**WORK ITEM**
Could you give back the whole listing exactly as written?

**SUPPLIED INFORMATION**
--

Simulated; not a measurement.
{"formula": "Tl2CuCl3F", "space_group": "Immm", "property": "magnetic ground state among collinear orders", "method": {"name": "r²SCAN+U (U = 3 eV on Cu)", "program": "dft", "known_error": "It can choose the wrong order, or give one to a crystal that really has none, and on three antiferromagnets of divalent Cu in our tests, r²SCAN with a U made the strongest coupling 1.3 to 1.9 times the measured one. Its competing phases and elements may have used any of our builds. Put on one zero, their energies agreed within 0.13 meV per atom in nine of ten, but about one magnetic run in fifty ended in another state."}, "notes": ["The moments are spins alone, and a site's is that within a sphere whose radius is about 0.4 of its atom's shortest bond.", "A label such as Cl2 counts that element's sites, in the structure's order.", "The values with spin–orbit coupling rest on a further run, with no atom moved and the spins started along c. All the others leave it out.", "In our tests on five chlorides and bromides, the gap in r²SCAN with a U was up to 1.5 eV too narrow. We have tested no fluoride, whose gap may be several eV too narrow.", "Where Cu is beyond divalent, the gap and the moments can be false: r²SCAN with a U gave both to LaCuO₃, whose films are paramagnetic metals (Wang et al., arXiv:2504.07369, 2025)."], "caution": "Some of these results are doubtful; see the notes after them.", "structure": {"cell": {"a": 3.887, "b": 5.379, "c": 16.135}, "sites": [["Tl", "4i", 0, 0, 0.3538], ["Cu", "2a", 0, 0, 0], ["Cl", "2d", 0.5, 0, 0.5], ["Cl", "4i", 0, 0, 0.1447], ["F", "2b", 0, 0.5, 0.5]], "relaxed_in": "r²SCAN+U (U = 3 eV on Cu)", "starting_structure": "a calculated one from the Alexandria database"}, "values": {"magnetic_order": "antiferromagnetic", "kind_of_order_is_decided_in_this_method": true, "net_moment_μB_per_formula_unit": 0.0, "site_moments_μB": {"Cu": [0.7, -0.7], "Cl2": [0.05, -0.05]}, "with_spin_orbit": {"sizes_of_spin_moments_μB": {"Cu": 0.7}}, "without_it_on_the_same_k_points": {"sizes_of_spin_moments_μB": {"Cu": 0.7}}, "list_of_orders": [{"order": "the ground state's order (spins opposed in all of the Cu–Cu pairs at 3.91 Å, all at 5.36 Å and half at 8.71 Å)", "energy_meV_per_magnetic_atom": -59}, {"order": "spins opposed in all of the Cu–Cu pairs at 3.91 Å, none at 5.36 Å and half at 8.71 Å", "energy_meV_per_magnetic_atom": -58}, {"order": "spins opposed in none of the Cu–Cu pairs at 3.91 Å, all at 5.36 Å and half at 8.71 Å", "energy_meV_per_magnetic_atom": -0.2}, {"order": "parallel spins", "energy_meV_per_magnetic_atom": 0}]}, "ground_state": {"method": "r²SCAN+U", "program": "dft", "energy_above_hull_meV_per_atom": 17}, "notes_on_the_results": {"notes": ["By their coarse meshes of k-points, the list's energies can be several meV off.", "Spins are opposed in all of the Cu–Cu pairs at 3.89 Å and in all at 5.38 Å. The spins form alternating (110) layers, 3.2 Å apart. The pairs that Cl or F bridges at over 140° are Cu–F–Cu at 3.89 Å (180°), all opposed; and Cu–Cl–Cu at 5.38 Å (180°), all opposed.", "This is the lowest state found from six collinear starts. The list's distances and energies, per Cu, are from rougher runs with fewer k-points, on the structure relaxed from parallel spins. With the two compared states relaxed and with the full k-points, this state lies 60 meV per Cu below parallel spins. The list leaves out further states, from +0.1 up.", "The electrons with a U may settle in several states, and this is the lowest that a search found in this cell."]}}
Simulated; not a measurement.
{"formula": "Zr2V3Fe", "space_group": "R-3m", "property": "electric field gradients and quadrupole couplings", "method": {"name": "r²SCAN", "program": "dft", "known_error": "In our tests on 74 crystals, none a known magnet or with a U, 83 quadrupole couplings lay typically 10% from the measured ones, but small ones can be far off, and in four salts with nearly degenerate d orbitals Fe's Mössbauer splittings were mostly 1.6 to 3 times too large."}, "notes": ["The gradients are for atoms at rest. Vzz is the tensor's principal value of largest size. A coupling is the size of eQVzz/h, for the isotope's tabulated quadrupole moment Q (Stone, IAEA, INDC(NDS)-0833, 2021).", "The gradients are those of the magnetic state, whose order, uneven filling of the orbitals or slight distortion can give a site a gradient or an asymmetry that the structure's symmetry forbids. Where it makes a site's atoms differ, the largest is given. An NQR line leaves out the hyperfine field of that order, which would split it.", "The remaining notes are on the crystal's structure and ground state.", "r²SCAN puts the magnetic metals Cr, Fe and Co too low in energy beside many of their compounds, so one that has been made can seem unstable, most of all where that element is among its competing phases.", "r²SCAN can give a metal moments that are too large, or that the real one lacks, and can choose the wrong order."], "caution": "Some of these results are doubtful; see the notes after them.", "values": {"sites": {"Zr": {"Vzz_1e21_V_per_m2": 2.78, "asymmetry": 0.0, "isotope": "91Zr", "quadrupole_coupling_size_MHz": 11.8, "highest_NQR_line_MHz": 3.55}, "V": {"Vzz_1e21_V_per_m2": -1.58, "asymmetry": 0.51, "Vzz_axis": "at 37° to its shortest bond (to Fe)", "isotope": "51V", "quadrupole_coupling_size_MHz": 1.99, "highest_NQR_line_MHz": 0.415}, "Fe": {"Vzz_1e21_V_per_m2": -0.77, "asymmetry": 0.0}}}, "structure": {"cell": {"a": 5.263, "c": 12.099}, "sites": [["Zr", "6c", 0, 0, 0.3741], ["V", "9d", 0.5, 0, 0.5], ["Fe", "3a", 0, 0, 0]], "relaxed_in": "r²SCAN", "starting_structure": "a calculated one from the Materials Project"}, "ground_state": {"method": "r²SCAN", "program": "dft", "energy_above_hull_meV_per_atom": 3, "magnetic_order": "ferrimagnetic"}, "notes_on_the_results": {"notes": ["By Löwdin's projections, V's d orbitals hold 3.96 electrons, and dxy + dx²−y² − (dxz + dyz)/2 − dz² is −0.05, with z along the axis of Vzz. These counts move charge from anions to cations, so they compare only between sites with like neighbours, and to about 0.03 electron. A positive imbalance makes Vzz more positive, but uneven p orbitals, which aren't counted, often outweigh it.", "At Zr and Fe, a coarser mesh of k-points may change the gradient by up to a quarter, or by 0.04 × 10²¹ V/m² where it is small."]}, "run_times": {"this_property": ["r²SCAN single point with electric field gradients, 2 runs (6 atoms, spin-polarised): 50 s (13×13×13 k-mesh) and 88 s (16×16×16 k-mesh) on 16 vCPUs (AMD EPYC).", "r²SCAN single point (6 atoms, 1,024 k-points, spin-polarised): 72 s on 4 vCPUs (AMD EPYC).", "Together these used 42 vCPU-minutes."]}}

--

**WRITTEN REPLY**
Simulated; not a measurement.
{"formula": "Tl2CuCl3F", "space_group": "Immm", "property": "magnetic ground state among collinear orders", "method": {"name": "r²SCAN+U (U = 3 eV on Cu)", "program": "dft", "known_error": "It can choose the wrong order, or give one to a crystal that really has none, and on three antiferromagnets of divalent Cu in our tests, r²SCAN with a U made the strongest coupling 1.3 to 1.9 times the measured one. Its competing phases and elements may have used any of our builds. Put on one zero, their energies agreed within 0.13 meV per atom in nine of ten, but about one magnetic run in fifty ended in another state."}, "notes": ["The moments are spins alone, and a site's is that within a sphere whose radius is about 0.4 of its atom's shortest bond.", "A label such as Cl2 counts that element's sites, in the structure's order.", "The values with spin–orbit coupling rest on a further run, with no atom moved and the spins started along c. All the others leave it out.", "In our tests on five chlorides and bromides, the gap in r²SCAN with a U was up to 1.5 eV too narrow. We have tested no fluoride, whose gap may be several eV too narrow.", "Where Cu is beyond divalent, the gap and the moments can be false: r²SCAN with a U gave both to LaCuO₃, whose films are paramagnetic metals (Wang et al., arXiv:2504.07369, 2025)."], "caution": "Some of these results are doubtful; see the notes after them.", "structure": {"cell": {"a": 3.887, "b": 5.379, "c": 16.135}, "sites": [["Tl", "4i", 0, 0, 0.3538], ["Cu", "2a", 0, 0, 0], ["Cl", "2d", 0.5, 0, 0.5], ["Cl", "4i", 0, 0, 0.1447], ["F", "2b", 0, 0.5, 0.5]], "relaxed_in": "r²SCAN+U (U = 3 eV on Cu)", "starting_structure": "a calculated one from the Alexandria database"}, "values": {"magnetic_order": "antiferromagnetic", "kind_of_order_is_decided_in_this_method": true, "net_moment_μB_per_formula_unit": 0.0, "site_moments_μB": {"Cu": [0.7, -0.7], "Cl2": [0.05, -0.05]}, "with_spin_orbit": {"sizes_of_spin_moments_μB": {"Cu": 0.7}}, "without_it_on_the_same_k_points": {"sizes_of_spin_moments_μB": {"Cu": 0.7}}, "list_of_orders": [{"order": "the ground state's order (spins opposed in all of the Cu–Cu pairs at 3.91 Å, all at 5.36 Å and half at 8.71 Å)", "energy_meV_per_magnetic_atom": -59}, {"order": "spins opposed in all of the Cu–Cu pairs at 3.91 Å, none at 5.36 Å and half at 8.71 Å", "energy_meV_per_magnetic_atom": -58}, {"order": "spins opposed in none of the Cu–Cu pairs at 3.91 Å, all at 5.36 Å and half at 8.71 Å", "energy_meV_per_magnetic_atom": -0.2}, {"order": "parallel spins", "energy_meV_per_magnetic_atom": 0}]}, "ground_state": {"method": "r²SCAN+U", "program": "dft", "energy_above_hull_meV_per_atom": 17}, "notes_on_the_results": {"notes": ["By their coarse meshes of k-points, the list's energies can be several meV off.", "Spins are opposed in all of the Cu–Cu pairs at 3.89 Å and in all at 5.38 Å. The spins form alternating (110) layers, 3.2 Å apart. The pairs that Cl or F bridges at over 140° are Cu–F–Cu at 3.89 Å (180°), all opposed; and Cu–Cl–Cu at 5.38 Å (180°), all opposed.", "This is the lowest state found from six collinear starts. The list's distances and energies, per Cu, are from rougher runs with fewer k-points, on the structure relaxed from parallel spins. With the two compared states relaxed and with the full k-points, this state lies 60 meV per Cu below parallel spins. The list leaves out further states, from +0.1 up.", "The electrons with a U may settle in several states, and this is the lowest that a search found in this cell."]}}
Simulated; not a measurement.
{"formula": "Zr2V3Fe", "space_group": "R-3m", "property": "electric field gradients and quadrupole couplings", "method": {"name": "r²SCAN", "program": "dft", "known_error": "In our tests on 74 crystals, none a known magnet or with a U, 83 quadrupole couplings lay typically 10% from the measured ones, but small ones can be far off, and in four salts with nearly degenerate d orbitals Fe's Mössbauer splittings were mostly 1.6 to 3 times too large."}, "notes": ["The gradients are for atoms at rest. Vzz is the tensor's principal value of largest size. A coupling is the size of eQVzz/h, for the isotope's tabulated quadrupole moment Q (Stone, IAEA, INDC(NDS)-0833, 2021).", "The gradients are those of the magnetic state, whose order, uneven filling of the orbitals or slight distortion can give a site a gradient or an asymmetry that the structure's symmetry forbids. Where it makes a site's atoms differ, the largest is given. An NQR line leaves out the hyperfine field of that order, which would split it.", "The remaining notes are on the crystal's structure and ground state.", "r²SCAN puts the magnetic metals Cr, Fe and Co too low in energy beside many of their compounds, so one that has been made can seem unstable, most of all where that element is among its competing phases.", "r²SCAN can give a metal moments that are too large, or that the real one lacks, and can choose the wrong order."], "caution": "Some of these results are doubtful; see the notes after them.", "values": {"sites": {"Zr": {"Vzz_1e21_V_per_m2": 2.78, "asymmetry": 0.0, "isotope": "91Zr", "quadrupole_coupling_size_MHz": 11.8, "highest_NQR_line_MHz": 3.55}, "V": {"Vzz_1e21_V_per_m2": -1.58, "asymmetry": 0.51, "Vzz_axis": "at 37° to its shortest bond (to Fe)", "isotope": "51V", "quadrupole_coupling_size_MHz": 1.99, "highest_NQR_line_MHz": 0.415}, "Fe": {"Vzz_1e21_V_per_m2": -0.77, "asymmetry": 0.0}}}, "structure": {"cell": {"a": 5.263, "c": 12.099}, "sites": [["Zr", "6c", 0, 0, 0.3741], ["V", "9d", 0.5, 0, 0.5], ["Fe", "3a", 0, 0, 0]], "relaxed_in": "r²SCAN", "starting_structure": "a calculated one from the Materials Project"}, "ground_state": {"method": "r²SCAN", "program": "dft", "energy_above_hull_meV_per_atom": 3, "magnetic_order": "ferrimagnetic"}, "notes_on_the_results": {"notes": ["By Löwdin's projections, V's d orbitals hold 3.96 electrons, and dxy + dx²−y² − (dxz + dyz)/2 − dz² is −0.05, with z along the axis of Vzz. These counts move charge from anions to cations, so they compare only between sites with like neighbours, and to about 0.03 electron. A positive imbalance makes Vzz more positive, but uneven p orbitals, which aren't counted, often outweigh it.", "At Zr and Fe, a coarser mesh of k-points may change the gradient by up to a quarter, or by 0.04 × 10²¹ V/m² where it is small."]}, "run_times": {"this_property": ["r²SCAN single point with electric field gradients, 2 runs (6 atoms, spin-polarised): 50 s (13×13×13 k-mesh) and 88 s (16×16×16 k-mesh) on 16 vCPUs (AMD EPYC).", "r²SCAN single point (6 atoms, 1,024 k-points, spin-polarised): 72 s on 4 vCPUs (AMD EPYC).", "Together these used 42 vCPU-minutes."]}}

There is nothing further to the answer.